What to work on:
According to the transcript about the White House ceremony, how many flags does Karen Hughes say will fly on the South Lawn?

Page text:
--------------------

THIS IS A RUSH TRANSCRIPT. THIS COPY MAY NOT BE IN ITS FINAL FORM AND MAY BE UPDATED.
PAULA ZAHN, CNN ANCHOR: This morning, at the White House, President Bush is scheduled to give a speech commemorating six months since the terrorist attacks. Members of Congress and more than 150 ambassadors from around the world will be attending the ceremony on the South Lawn.
White House correspondent Major Garrett spoke with senior presidential adviser Karen Hughes this morning, and asked her why the president is planning to devote such big part of his remarks today to coalition building.
(BEGIN VIDEOTAPE)
KAREN HUGHES, SR. PRESIDENTIAL ADVISER: Major, this an opportunity for the president to publicly thank the partners from around the world who are working with us in this war against terror. More than 170 flags will fly on the South Lawn of the White House today as a way to visually and symbolically explain that the world is coming together to fight this threat to civilization and to freedom.
MAJOR GARRETT, CNN WHITE HOUSE CORRESPONDENT: Is part of this thank you a way of sort of getting back in good graces with some coalition partners who are unnerved about the president's "axis of evil" speech?

--------------------

Given records:
Co4Sc3Cr2V3O16 in P2, monoclinic
functional: HSE06 hybrid DFT
calculated band gap: 2.65 eV

KCuHfSe3 in Cmcm
functional: HSE06 hybrid DFT
calculated band gap: 1.17 eV
lab value: KCuHfSe3 (P21/m): band gap 1.3 eV (powder, diffuse reflectance)

Ga2O3 in C2/m, monoclinic
functional: HSE06 hybrid DFT
calculated band gap: 2.70 eV
lab value: Ga2O3 (γ, defect spinel): band gap 5.0 eV

TlIn3O3(OH)5F in Pmn21, orthorhombic
functional: HSE06+D3
calculated band gap: 2.49 eV

RbY5Te14 in P21/m, monoclinic
functional: HSE06 hybrid DFT
calculated band gap: 0.60 eV

CuHf3V8O24 in P-1
functional: HSE06 hybrid DFT
calculated band gap: 2.39 eV

RaBa(O2)2 in Pnma, orthorhombic
functional: HSE06 hybrid DFT
calculated band gap: 4.58 eV

Li8Ba3Ca3Si4N12 in C2, monoclinic
functional: DD-r²SCANH with spin-orbit coupling
calculated band gap: 3.72 eV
Calculated properties

formula & system & method & remark & result \\
\hline
bare Si(100), with buckled dimers (p(2×2)) & band of the symmetric C-H stretch of CH3 bonded to N (2 modes per cell) at the reacting site after the step SiMe3(NMe2) → SiMe3* + NMe2*, 1.2 nm² cell & r²SCAN+rVV10 & the product may have lower forms & harmonic wavenumber (intensity-weighted mean) 2947 cm-1; anharmonic wavenumber (Morse estimate) 2817 cm-1; harmonic wavenumber with D in place of H 2117 cm-1 \\
alpha-cristobalite SiO$_{2}$ (101) surface carrying 4.9 × 10¹⁴ single silanols/cm² & band of the Si-O stretch of O bonded to In and Si (one mode per cell) at the reacting site after the step O-H* + InMe3 → O-InMe2* + CH4, lateral cell size 1.6 nm² & GGA-PBEsol & such values missed their lab check in r2SCAN+rVV10; the product may have lower forms & harmonic wavenumber 980 cm-1 \\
{"compound": "KHCl2", "space_group": "R-3m", "method": "LDA", "lowest optical phonon at the zone centre (negative if imaginary) [cm⁻¹]": 104.1}
{"compound": "HfPdNiAl", "space_group": "P3̄m1", "method": "SevenNet-0 (machine-learned potential)", "volume [Å³ per atom]": 15.9}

--------------------

Output:
More than 170 flags.